## About this task
Throughout the material, some lines may have the word "Pnma". Count them and give the number only.

════

{"formula": "MnAu4", "sg": "I4/m", "xc": "DFT-r2SCAN", "formation energy [eV per atom]": -0.2}
{"formula": "Na₂BaHgSb₂", "sg": "Pmc2₁, #26", "xc": "r2SCAN+rVV10", "shear modulus [GPa]": 14, "Young's modulus [GPa]": 36}
{"formula": "Ta₂V₃Si(10-11)", "sg": "P6₃/mmc, #194", "xc": "DFT-PBEsol", "surface energy [J/m²]": 2.9}
{"formula": "Sb2Te2S", "sg": "Pnma", "xc": "r2SCAN+rVV10", "density [g/cm³]": 5.88, "energy above competing phases [meV/atom]": 47, "cohesive energy [eV/atom]": 2.86}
{"compound": "strontium hafnate", "space_group": "Imma", "system": "in the unit cell of SrPtO3", "method": "r²SCAN", "mean nearest-neighbour (NN) spacing [Å]": 2.107, "mean distance between the hafnium site and the 6 closest atoms [Å]": 2.030}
Computed values

[PBEsol] orthorhombic CoB (Pnma, orthorhombic), (001) in-plane biaxial strain of -1.5%: V/N = 7 Å³/atom; vs experiment: unstrained CoB (Pnma): volume = 7.86 Å³/atom (diffraction)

════

## Task result
2